§ **TASK STATEMENT**: The text about an area of Mumbai opens with a sentence that names several features between "The area reminded us of London" and "it was really quite picturesque". List all of these features in the order in which they appear, leaving out the remark in parentheses.
[READING TEXT]
The area reminded us of London, double decker buses, black and yellow taxi’s, (over 40,000 of them in Mumbai), british architecture, paved footpaths, trees sheltering the streets, it was really quite picturesque. Not what we expected at all! It was obviously an area for the middle and upper class. There were some extremely well dressed locals in western attire, and the beautiful sari’s that came out at night at the expensive restaurants were just dazzling (we watched from the pavement, of course).

There was this huge fenced in ground at the end of the road and it was absolutely full of hundreds of boys and men playing little games of cricket on Sunday, and then again Monday evening, it was crowded. We did walk into an area where there was poverty, there were some slums tucked away not very visible from the road. The saddest sight were the young boys, youths, lying asleep on the pavements, in the middle of the afternoon, acting as the flies landing strip - obviously sleeping off the booze.
[/READING TEXT]
[DATASET EXCERPT]
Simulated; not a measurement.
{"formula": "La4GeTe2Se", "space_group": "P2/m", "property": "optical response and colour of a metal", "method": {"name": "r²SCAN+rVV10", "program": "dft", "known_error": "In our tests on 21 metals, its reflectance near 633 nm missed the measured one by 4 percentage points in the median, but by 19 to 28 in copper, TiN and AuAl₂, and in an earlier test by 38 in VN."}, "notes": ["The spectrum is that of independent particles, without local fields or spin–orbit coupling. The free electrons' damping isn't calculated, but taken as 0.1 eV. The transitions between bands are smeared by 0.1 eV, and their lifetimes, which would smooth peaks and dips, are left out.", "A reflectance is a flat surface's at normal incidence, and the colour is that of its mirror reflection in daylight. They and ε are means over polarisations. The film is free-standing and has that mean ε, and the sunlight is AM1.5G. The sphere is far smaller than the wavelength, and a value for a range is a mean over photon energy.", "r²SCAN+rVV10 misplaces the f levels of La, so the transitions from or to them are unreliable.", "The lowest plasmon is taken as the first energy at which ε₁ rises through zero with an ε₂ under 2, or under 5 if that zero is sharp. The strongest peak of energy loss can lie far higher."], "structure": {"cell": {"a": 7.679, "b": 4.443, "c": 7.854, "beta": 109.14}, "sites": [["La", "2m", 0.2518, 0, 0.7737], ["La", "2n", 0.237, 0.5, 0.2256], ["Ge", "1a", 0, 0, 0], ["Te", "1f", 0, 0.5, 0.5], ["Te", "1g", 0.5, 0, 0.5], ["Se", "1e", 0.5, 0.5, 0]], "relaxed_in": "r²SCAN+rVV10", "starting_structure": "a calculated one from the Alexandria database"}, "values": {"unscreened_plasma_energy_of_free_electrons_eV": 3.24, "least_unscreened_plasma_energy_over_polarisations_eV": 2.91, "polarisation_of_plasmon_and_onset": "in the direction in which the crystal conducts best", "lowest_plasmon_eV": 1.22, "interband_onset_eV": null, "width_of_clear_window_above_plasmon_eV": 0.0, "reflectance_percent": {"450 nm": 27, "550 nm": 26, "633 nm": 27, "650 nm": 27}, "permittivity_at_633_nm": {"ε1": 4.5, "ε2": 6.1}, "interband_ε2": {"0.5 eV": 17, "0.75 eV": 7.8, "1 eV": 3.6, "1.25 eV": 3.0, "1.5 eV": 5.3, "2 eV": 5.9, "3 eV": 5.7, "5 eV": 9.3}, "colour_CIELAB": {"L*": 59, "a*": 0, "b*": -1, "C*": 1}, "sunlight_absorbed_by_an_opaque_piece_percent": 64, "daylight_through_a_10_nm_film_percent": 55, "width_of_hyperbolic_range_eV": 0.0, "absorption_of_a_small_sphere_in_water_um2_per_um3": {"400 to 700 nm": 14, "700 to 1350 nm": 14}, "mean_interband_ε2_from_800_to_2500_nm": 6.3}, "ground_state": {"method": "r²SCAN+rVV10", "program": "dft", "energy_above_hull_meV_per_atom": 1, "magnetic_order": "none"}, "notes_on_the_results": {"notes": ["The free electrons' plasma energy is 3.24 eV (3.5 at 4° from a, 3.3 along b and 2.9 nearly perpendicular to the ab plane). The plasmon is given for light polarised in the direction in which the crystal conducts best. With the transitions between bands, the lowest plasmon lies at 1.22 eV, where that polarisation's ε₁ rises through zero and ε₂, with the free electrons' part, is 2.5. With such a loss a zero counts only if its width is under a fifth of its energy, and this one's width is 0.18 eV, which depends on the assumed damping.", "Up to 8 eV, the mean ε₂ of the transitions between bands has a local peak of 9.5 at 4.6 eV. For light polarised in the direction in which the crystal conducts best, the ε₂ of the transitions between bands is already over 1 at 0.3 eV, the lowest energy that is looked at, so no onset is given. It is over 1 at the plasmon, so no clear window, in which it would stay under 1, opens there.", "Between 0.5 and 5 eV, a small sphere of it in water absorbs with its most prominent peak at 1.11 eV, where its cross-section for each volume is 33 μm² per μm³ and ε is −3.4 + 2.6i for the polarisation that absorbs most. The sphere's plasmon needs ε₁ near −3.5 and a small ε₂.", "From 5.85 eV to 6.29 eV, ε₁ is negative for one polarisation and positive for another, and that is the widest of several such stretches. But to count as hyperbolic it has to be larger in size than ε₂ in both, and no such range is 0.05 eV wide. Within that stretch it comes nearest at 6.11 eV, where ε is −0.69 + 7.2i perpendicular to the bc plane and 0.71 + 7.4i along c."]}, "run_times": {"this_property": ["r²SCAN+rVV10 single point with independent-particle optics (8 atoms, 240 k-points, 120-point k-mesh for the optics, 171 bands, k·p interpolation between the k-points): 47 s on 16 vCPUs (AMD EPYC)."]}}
[/DATASET EXCERPT]
§ **REPLY**:
- double decker buses
- black and yellow taxi's
- british architecture
- paved footpaths
- trees sheltering the streets